◆ Problem details
Answer these from the passage on the paranoid style of American politics.
1. In what year did Richard Hofstadter's essay on the subject appear?
2. For whom are millions of Missourians still willing to cast their ballots?
3. Where are countless right-wingers flocking to support Tom Head?

Top of Supplied text

One of my favorite historians, Richard Hofstadter, made perhaps the most prescient observation about this paranoid style of American politics in his acclaimed 1964 essay on the subject:
"The paranoid spokesman, sees the fate of conspiracy in apocalyptic terms — he traffics in the birth and death of whole worlds, whole political orders, whole systems of human values. He is always manning the barricades of civilization... he does not see social conflict as something to be mediated and compromised, in the manner of the working politician. Since what is at stake is always a conflict between absolute good and absolute evil, what is necessary is not compromise but the will to fight things out to a finish. Since the enemy is thought of as being totally evil and totally unappeasable, he must be totally eliminated — if not from the world, at least from the theatre of operations to which the paranoid directs his attention."
The only hopeful signs in all of this are that (a) despite their violent rhetoric, the extremists are usually like most other bullies in that they're all bluster and no bite, and (b) established thinkers on both the left and right still overwhelmingly denounce their ideas.
The bad news, though, is that the contempt with which the extremists are being greeted has been far from universal. Millions of Missourians are still willing to cast their ballots for Todd Akin, while countless right-wingers are flocking to message boards and newspaper "Letters to the Editor" sections to support Tom Head. What we must remember is that it only takes a handful of such nuts, or even just one of them, to suddenly make American politics a frightening and dangerous place.
In the meantime, they will continue making our political debate a whole lot dumber.

Bottom of Supplied text
Top of Data under study

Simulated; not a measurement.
{"formula": "Mn4O7F", "space_group": "C2", "property": "relaxed structure and formation energy", "method": {"name": "r²SCAN+U (U = 1.7 eV on Mn)", "program": "dft", "known_error": "On oxides and halides with a U in our tests, it missed measured formation enthalpies by 0.03 eV per atom and volumes by 1% on average. Its competing phases and elements may have used any of our builds. Put on one zero, their energies agreed within 0.13 meV per atom in nine of ten, but about one magnetic run in fifty ended in another state."}, "notes": ["A learned potential took the relaxation's first steps, and DFT finished it. No distortion of lower symmetry was looked for, except any that an order of spins or orbitals brings, so the crystal may be unstable against one.", "The hull is built from a list of measured and predicted phases of these elements, in the same method. Most of those were relaxed by a learned potential and then loosely by DFT, which in a few left the potential's cell as it was.", "The energies of the metals with a U, and of O₂, F₂ and Cl₂, each have a shift that is fitted to measured formation enthalpies.", "In our tests on fluorides of Cr and Co, the method favoured the metal's higher valence by about 0.2 eV per metal atom, which bears on the energy above the hull.", "The states at the Fermi level are averaged over about 0.1 eV.", "A label such as Mn1 counts that element's sites, in the structure's order.", "The formation energy is relative to Mn's fitted energy, O₂'s fitted energy and F₂'s fitted energy.", "r²SCAN+U can choose the wrong magnetic order, or give one to a crystal that really has none."], "caution": "Some of these results are doubtful; see the notes after them.", "structure": {"cell": {"a": 9.767, "b": 10.722, "c": 4.38, "beta": 90.22}, "sites": [["Mn", "2a", 0, 0, 0], ["Mn", "2a", 0, 0.4969, 0], ["Mn", "2b", 0, 0.2466, 0.5], ["Mn", "2b", 0, 0.7493, 0.5], ["Mn", "4c", 0.2432, 0.6386, 0.0225], ["Mn", "4c", 0.2446, 0.9005, 0.486], ["O", "4c", 0.0845, 0.8788, 0.7305], ["O", "4c", 0.085, 0.626, 0.7723], ["O", "4c", 0.0878, 0.126, 0.7665], ["O", "4c", 0.0887, 0.3771, 0.731], ["O", "4c", 0.1626, 0.5126, 0.2388], ["O", "4c", 0.1639, 0.7626, 0.2764], ["O", "4c", 0.1655, 0.0175, 0.2247], ["F", "4c", 0.1779, 0.2646, 0.2376]], "relaxed_in": "r²SCAN+U (U = 1.7 eV on Mn)", "before_relaxation": {"source": "a calculated one from the Materials Project", "space_group": "C2", "cell": {"a": 9.966, "b": 10.94, "c": 4.461, "beta": 90.16}, "sites": [["Mn", "2a", 0, 0, 0], ["Mn", "2a", 0, 0.4964, 0], ["Mn", "2b", 0, 0.2469, 0.5], ["Mn", "2b", 0, 0.7485, 0.5], ["Mn", "4c", 0.2437, 0.6392, 0.0231], ["Mn", "4c", 0.2445, 0.9009, 0.4857], ["O", "4c", 0.0852, 0.8783, 0.7317], ["O", "4c", 0.0857, 0.6252, 0.7718], ["O", "4c", 0.0876, 0.1257, 0.7653], ["O", "4c", 0.0887, 0.3766, 0.7314], ["O", "4c", 0.1621, 0.5134, 0.2407], ["O", "4c", 0.1635, 0.7634, 0.2753], ["O", "4c", 0.1649, 0.0185, 0.2245], ["F", "4c", 0.1758, 0.2641, 0.2402]]}}, "values": {"formation_energy_eV_per_atom": -1.926, "energy_above_hull_meV_per_atom": 49, "band_gap_eV": 0.0, "states_at_fermi_level_per_eV_per_atom": 0.13, "unenhanced_sommerfeld_coefficient_mJ_per_K2_per_mol_of_atoms": 0.3, "density_g_per_cm3": 5.08, "volume_Å3_per_atom": 9.56, "magnetic_order": "ferromagnetic", "kind_of_order_is_decided_in_this_method": false, "net_moment_μB_per_formula_unit": 13.0, "dimensions_of_bonding": 3, "is_polar": true, "nearest_neighbours_Å": {"Mn–O": 1.83, "Mn–F": 1.93}, "neighbours": {"Mn1, Mn2 and Mn4": "6 O at 1.89 to 1.96 Å [MnO₆ octahedron, angles 80 to 98°]", "Mn3": "4 O (2 at 1.93 and 2 at 1.94 Å) and 2 F at 2.10 Å [MnO₄F₂ octahedron, angles 81 to 96°]", "Mn5 and Mn6": "5 O at 1.83 to 1.93 Å and 1 F at 1.93 to 2.04 Å [MnO₅F octahedron, angles 80 to 99°]", "O1, O2, O3 and O4": "3 Mn at 1.89 to 1.96 Å", "O5, O6 and O7": "3 Mn at 1.83 to 1.93 Å", "F": "3 Mn (1 at 1.93, 1 at 2.04 and 1 at 2.10 Å)"}, "shortest_distances_of_other_pairs_Å": {"Mn–Mn": 2.82}, "lowest_mixture_of_other_formulas": [{"formula": "MnO2", "space_group": "P4_2/mnm", "share_of_atoms": 0.875, "formation_energy_eV_per_atom": -1.836, "structure_is_from": "the Materials Project"}, {"formula": "MnF2", "space_group": "P4_2/mnm", "share_of_atoms": 0.125, "formation_energy_eV_per_atom": -2.953, "structure_is_from": "the Materials Project"}], "energy_above_that_mixture_meV_per_atom": 49}, "notes_on_the_results": {"notes": ["Through their 6 O, Mn1, Mn2 and Mn4 each share edges with 2 Mn, and corners with 8 Mn (Mn–O–Mn 127 to 133°). Through its 4 O and 2 F, Mn3 shares edges with 2 Mn, and corners with 8 Mn (Mn–O/F–Mn 126 to 129°). Through their 5 O and 1 F, Mn5 and Mn6 each share edges with 2 Mn, and corners with 8 Mn (Mn–O/F–Mn 126 to 135°).", "Another structure of this formula, one from the Materials Project in space group P1, lies 5 meV per atom above the crystal, which counts as a tie, and has nearly the same volume.", "Occupations of the d shells' natural orbitals, out of 1 for each spin, with U = 1.7 eV on Mn: Mn1, majority 0.99, 0.98 × 2, 0.56, 0.53 and minority 0.28 × 2, 0.12, 0.10, 0.09; Mn2, majority 0.99 × 3, 0.55, 0.53 and minority 0.29, 0.28, 0.13, 0.10 × 2; Mn3, majority 0.99 × 3, 0.96, 0.51 and minority 0.24, 0.12, 0.09, 0.05 × 2; Mn4, majority 0.99 × 2, 0.98, 0.54, 0.51 and minority 0.30, 0.28, 0.12, 0.11, 0.10. Other sites are left out.", "The electrons with a U may settle in several states, and this is the lowest that a search found in this cell.", "It has no gap, as the valence and conduction bands overlap, by at least 0.25 eV.", "The crystal comes out as a metal with its U, which suits insulators: a U favours moments, and an order of charges or orbitals that would open a gap can be missed."]}, "run_times": {"relaxation_and_ground_state": ["The learned potential PET-OMat, first guess at the structure, which DFT may not use (24 atoms): 8 s on 4 vCPUs (Intel Xeon).", "r²SCAN+U single point, 12 runs (24 atoms, spin-polarised): from 22 s (24 k-points, light settings) to 1.7 min (45 k-points) on 4 vCPUs (Intel Xeon), summing to 13 min.", "r²SCAN+U single point, 57 runs (spin-polarised): from 11 s (24 atoms, 120 k-points, light settings) to 4.5 min (48 atoms, 90 k-points) on 16 vCPUs, summing to 42 min.", "r²SCAN+U search for the lowest filling of the orbitals, 2 runs (24 atoms, 12 k-points, spin-polarised, light settings): 40 to 77 s each on 4 vCPUs (Intel Xeon).", "r²SCAN+U relaxation, 8 runs (spin-polarised): from 35 s (24 atoms, 168 k-points, 6 steps) to 11 min (48 atoms, 100 k-points, 11 steps) on 16 vCPUs, summing to 21 min.", "r²SCAN+U single point with band energies, 5 runs (24 atoms, 400 k-points, spin-polarised): from 35 s (bands at 11 k-points) to 2.8 min (bands at 15 k-points) on 16 vCPUs, summing to 7.5 min.", "Together these used 20 vCPU-hours."]}}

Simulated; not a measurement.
{"formula": "Li4MnCr3(PO4)4", "space_group": "Pm", "property": "magnetic ordering temperature, exchange couplings and magnons", "method": {"name": "r²SCAN+U (U = 1.7 eV on Mn and 1 eV on Cr) fit to collinear orders' energies, with a classical Monte Carlo", "program": "The DFT code and UppASD 6.0.2", "known_error": "On oxides and fluorides with a U it was mostly too low, and came within a quarter of the measured ordering temperature for 7 of 9 in our first test but only 1 of 11 in a second, where it gave 0.1 to 2 times the measured one, and it was far too high for a ferromagnetic iodide."}, "notes": ["These values belong to the calculated collinear order, which may well not be the real one, and another order would have others.", "The couplings are from the energies of collinear orders, with the relaxed crystal held. 22 runs were made, in cells of up to 56 atoms. The k-meshes have 16 to 36 points.", "The Curie–Weiss temperature is much rougher than an ordering temperature, and can have the wrong sign where couplings compete.", "A coupling's neighbours are the number of such pairs that an atom of its first site has, on average.", "With a U the couplings and magnons may still be too strong. Classical spins order too low, which can hide that in the temperature.", "An element's sites are numbered as they come in the structure.", "The remaining notes are on the crystal's structure and ground state.", "In our tests on oxides, the gap in r²SCAN with a U missed measured ones by 0.5 eV on average, and was about as often too wide as too narrow.", "r²SCAN+U can choose the wrong magnetic order, or give one to a crystal that really has none."], "caution": "Some of these results are doubtful; see the notes after them.", "structure": {"cell": {"a": 4.716, "b": 6.249, "c": 10.14, "beta": 90.75}, "sites": [["Li", "2c", 0, 0.2467, 0], ["Li", "2c", 0.49, 0.2472, 0.5077], ["Mn", "1a", 0.4593, 0, 0.2205], ["Cr", "1a", 0.0524, 0, 0.7177], ["Cr", "1b", 0.5529, 0.5, 0.789], ["Cr", "1b", 0.9365, 0.5, 0.2886], ["P", "1a", 0.5869, 0, 0.9067], ["P", "1a", 0.9108, 0, 0.4135], ["P", "1b", 0.0754, 0.5, 0.5974], ["P", "1b", 0.4073, 0.5, 0.0961], ["O", "1a", 0.2344, 0, 0.4112], ["O", "1a", 0.2606, 0, 0.901], ["O", "1a", 0.7081, 0, 0.0488], ["O", "1a", 0.795, 0, 0.5558], ["O", "1b", 0.1812, 0.5, 0.4532], ["O", "1b", 0.3025, 0.5, 0.9507], ["O", "1b", 0.7327, 0.5, 0.1063], ["O", "1b", 0.7498, 0.5, 0.6048], ["O", "2c", 0.2102, 0.3022, 0.6641], ["O", "2c", 0.2743, 0.3005, 0.1613], ["O", "2c", 0.7144, 0.1981, 0.8383], ["O", "2c", 0.7758, 0.1958, 0.3429]], "relaxed_in": "r²SCAN+U (U = 1.7 eV on Mn and 1 eV on Cr)", "starting_structure": "a calculated one from the Materials Project"}, "values": {"curie_temperature_K": 14, "mean_field_temperature_K": 31, "curie_weiss_temperature_K": -28, "model_keeps_the_order": true, "magnon_bandwidth_meV": 3.8, "mean_spins_with_what_they_induce_μB": {"Mn": 5.0, "Cr1": 4.0, "Cr2": 4.0, "Cr3": 4.0}, "chief_couplings": [{"pair": "Mn–Cr3", "distance_Å": 3.91, "neighbours": 2, "spins": "opposed", "J_meV": -2.06}, {"pair": "Mn–Cr3", "distance_Å": 4.04, "neighbours": 2, "spins": "opposed", "J_meV": -1.95}, {"pair": "Cr1–Cr2", "distance_Å": 3.98, "neighbours": 2, "spins": "opposed", "J_meV": -1.34}, {"pair": "Cr1–Cr2", "distance_Å": 3.98, "neighbours": 2, "spins": "opposed", "J_meV": -1.32}, {"pair": "Mn–Mn", "distance_Å": 4.72, "neighbours": 2, "spins": "parallel", "J_meV": -0.06}, {"pair": "Cr1–Cr1", "distance_Å": 4.72, "neighbours": 2, "spins": "parallel", "J_meV": -0.11}, {"pair": "Cr2–Cr2", "distance_Å": 4.72, "neighbours": 2, "spins": "parallel", "J_meV": -0.15}, {"pair": "Cr3–Cr3", "distance_Å": 4.72, "neighbours": 2, "spins": "parallel", "J_meV": -0.07}, {"pair": "Cr2–Cr3", "distance_Å": 5.36, "neighbours": 1, "spins": "opposed", "J_meV": 0.27}, {"pair": "Cr2–Cr3", "distance_Å": 5.41, "neighbours": 1, "spins": "opposed", "J_meV": -0.07}, {"pair": "Cr2–Cr3", "distance_Å": 5.81, "neighbours": 1, "spins": "opposed", "J_meV": -0.33}, {"pair": "Cr1–Cr3", "distance_Å": 5.38, "neighbours": 2, "spins": "parallel", "J_meV": -0.24}, {"pair": "Mn–Cr2", "distance_Å": 5.4, "neighbours": 2, "spins": "parallel", "J_meV": 0.15}, {"pair": "Mn–Cr1", "distance_Å": 5.42, "neighbours": 1, "spins": "opposed", "J_meV": -0.32}, {"pair": "Mn–Cr1", "distance_Å": 5.73, "neighbours": 1, "spins": "opposed", "J_meV": -0.25}]}, "ground_state": {"method": "r²SCAN+U", "program": "dft", "energy_above_hull_meV_per_atom": 35, "magnetic_order": "ferrimagnetic", "kind_of_order_is_decided_in_this_method": false}, "notes_on_the_results": {"notes": ["They are fitted to E = −Σ J e·e over pairs of unit vectors, so a positive J favours parallel spins. There are 16 couplings, out to 5.8 Å, which take in those of longer bonds. Of the couplings, 1 is too small to tell from none, and taken as none. The fit misses the energies by 0.01 meV per spin, where those energies span 7.0 meV per spin.", "All of one atom's couplings add up to: Mn +8.79, Cr1 +5.18, Cr2 +5.44, Cr3 +7.53 meV. In such a sum each counts as positive where it favours this order. In the model, parallel spins lie 7.0 meV per spin above this order, with the structure held.", "In the model this order is stable against every small turn, so no spiral, canting or other order lies lower.", "In one direction its order has next to no stiffness, since its layers or chains are hardly coupled or since couplings cancel, and a lone layer or chain of such spins never quite orders. So the Monte Carlo's figure is only an estimate: the temperature at which the order spreads across the finite sample that was simulated, or across one of its layers. Whether and where the real crystal orders would depend on its anisotropy and on quantum fluctuations, which are left out. In a ferrimagnet the Curie–Weiss temperature describes only the susceptibility far above the transition, and says little about the transition itself.", "The magnons are from linear spin-wave theory without anisotropy, and the long waves' energy doesn't go as the square of their wavevector, so no stiffness is given for them.", "With the same couplings, quantum spins that all had one S would have mean-field and Curie–Weiss temperatures (S + 1)/S times as large as these classical ones. But the model's moments differ in size, and if the real spins do too, no such factor holds.", "The remaining notes are on the crystal's structure and ground state.", "The magnetic order is undecided, since the lowest states are too close to rank with confidence.", "The gap depends on the order: in r²SCAN+U and on the same k-points, another state, with opposed spins and no net moment, has a gap that is 0.14 eV wider."]}, "run_times": {"this_property": ["r²SCAN+U single point, 22 runs (spin-polarised): from 16 s (28 atoms, 36 k-points) to 44 s (56 atoms, 18 k-points) on 16 vCPUs (Intel Xeon), summing to 9.5 min.", "UppASD, classical Heisenberg Monte Carlo temperature scan with the model's ground state and spin waves (4 spins and 21 couplings per cell, supercells of some thousands of spins): 41 s on 16 vCPUs (Intel Xeon).", "Together these used 2.7 vCPU-hours."]}}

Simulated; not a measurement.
{"formula": "Ba3Ho4O9", "space_group": "R32", "property": "surface energy and band edges", "of": {"face": "(0 0 0 1)", "termination": "Ho, with 3 O at 1.17 Å beneath it as cut"}, "method": {"name": "r²SCAN on a slab, with HSE06 for the band edges that are marked so", "program": "our DFT code", "known_error": "In our tests on ten faces, ionisation energies were on average 0.4 eV off in HSE06 and 0.8 in r²SCAN, and up to 1.1 and 1.7 too low (MgO), and seven faces' affinities 0.3 and 0.4 eV off on average, and up to 0.9 and 1.2; the surface energy is untested."}, "notes": ["The band edges are the crystal's own, and leave out the face's states in the gap.", "The cut breaks 18.8 Ho–O (2.39 Å) bonds per nm², for the two new faces together.", "The band edges leave out the 4f levels of Ho, which may really lie in the gap and set the ionisation energy or the affinity.", "The slab is bare and stoichiometric. A learned potential (PET-OMat) chose its cut and starting positions, from which r²SCAN relaxed it, with its middle held. A reconstruction may have been missed.", "The remaining notes are on the crystal's structure and ground state.", "Ho is calculated as trivalent, with its 4f electrons held in the core, so their moment and levels are left out. Its PAW file is pslibrary's, regenerated with an added f projector that was set by agreement with VASP.", "The gap in r²SCAN is usually too narrow, but the 4f levels that are left out, above all Pr's and Tb's, can really lie inside a wide gap, and make the real one narrower still."], "caution": "Some of these results are doubtful; see the notes after them.", "structure": {"cell": {"a": 6.066, "c": 25.263}, "sites": [["Ba", "3a", 0, 0, 0], ["Ba", "6c", 0, 0, 0.4174], ["Ho", "6c", 0, 0, 0.1568], ["Ho", "6c", 0, 0, 0.2819], ["O", "9d", 0.4393, 0, 0], ["O", "18f", 0.0135, 0.5643, 0.4438]], "relaxed_in": "r²SCAN", "starting_structure": "a calculated one from the Materials Project", "slab": {"atoms": 48, "thickness_A": 25.3, "surface_cell": {"a": 6.07, "b": 6.07, "gamma": 120.0}}}, "values": {"surface_energy_J_per_m2": 1.41, "ionisation_energy_eV": 2.21, "electron_affinity_eV": -1.62, "ionisation_energy_hse06_eV": 2.72, "electron_affinity_hse06_eV": -2.02, "gap_at_face_eV": 1.4, "empty_surface_states_below_conduction_bottom_eV": 2.43, "tensile_surface_stress_averaged_over_directions_N_per_m": -2.1, "outer_atoms_move_out_from_slab_middle_A": {"Ho": -0.37}}, "ground_state": {"method": "r²SCAN", "program": "our DFT code", "energy_above_hull_meV_per_atom": 24, "magnetic_order_without_4f_moments": "none"}, "notes_on_the_results": {"notes": ["The lowest of the face's empty states lies only 0.80 eV under the vacuum level, and so may reach well outside the face.", "The remaining notes are on the crystal's structure and ground state.", "The crystal's relaxation began in space group R3 with 16 atoms in the primitive cell, and ended within 0.03 Å of the higher symmetry of space group R32.", "The crystal lies 24 meV per atom above another structure of this formula, one from our own calculations in space group R-3c."]}, "run_times": {"this_property": ["The learned potential PET-OMat, first guess at the structure, which DFT may not use (16 atoms): 8 s on 4 vCPUs (AMD EPYC).", "The learned potential PET-OMat, screening and relaxations of candidate slabs, 3 runs (at most 128 atoms): from 74 s (1 face) to 11 min (14 faces) on 16 vCPUs (AMD EPYC), summing to 14 min.", "Our DFT code, r²SCAN single point, 8 runs (cell with vacuum): from 13 s (48 atoms, 16 k-points) to 3.3 min (160 atoms, 8 k-points) on 16 vCPUs (AMD EPYC), summing to 8.4 min.", "Our DFT code, r²SCAN single point, 7 runs: from 18 s (32 atoms, 4 k-points, cell with vacuum) to 63 s (32 atoms, 40 k-points) on 4 vCPUs (AMD EPYC), summing to 3.6 min.", "Our DFT code, r²SCAN relaxation in a fixed cell, 8 runs (cell with vacuum): from 19 s (32 atoms, 9 k-points, 7 steps) to 4.1 min (160 atoms, 3 k-points, 10 steps) on 16 vCPUs (AMD EPYC), summing to 8.7 min.", "Our DFT code, r²SCAN single point with band energies, 4 runs (cell with vacuum): from 23 s (48 atoms, 16 k-points, bands at 8 k-points) to 5.8 min (160 atoms, 8 k-points, bands at 11 k-points) on 16 vCPUs (AMD EPYC), summing to 8.9 min.", "Our DFT code, r²SCAN single point with band energies, 2 runs (16 atoms, bands at 1 k-point): 7 s (25 k-points) and 7 s (32 k-points) on 4 vCPUs (AMD EPYC).", "Our DFT code, HSE06 single point with band energies (16 atoms, 25 k-points, bands at 5 k-points): 2.1 min on 16 vCPUs (AMD EPYC).", "Our DFT code, HSE06 single point, 2 runs (32 atoms, 4 k-points, cell with vacuum): 2.7 to 4.9 min each on 16 vCPUs (AMD EPYC).", "Together these used 13 vCPU-hours.", "These runs were for 4 cuts of its faces together."]}}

Bottom of Data under study

◆ Result of this exercise
1. 1964
2. Todd Akin
3. To message boards and newspaper "Letters to the Editor" sections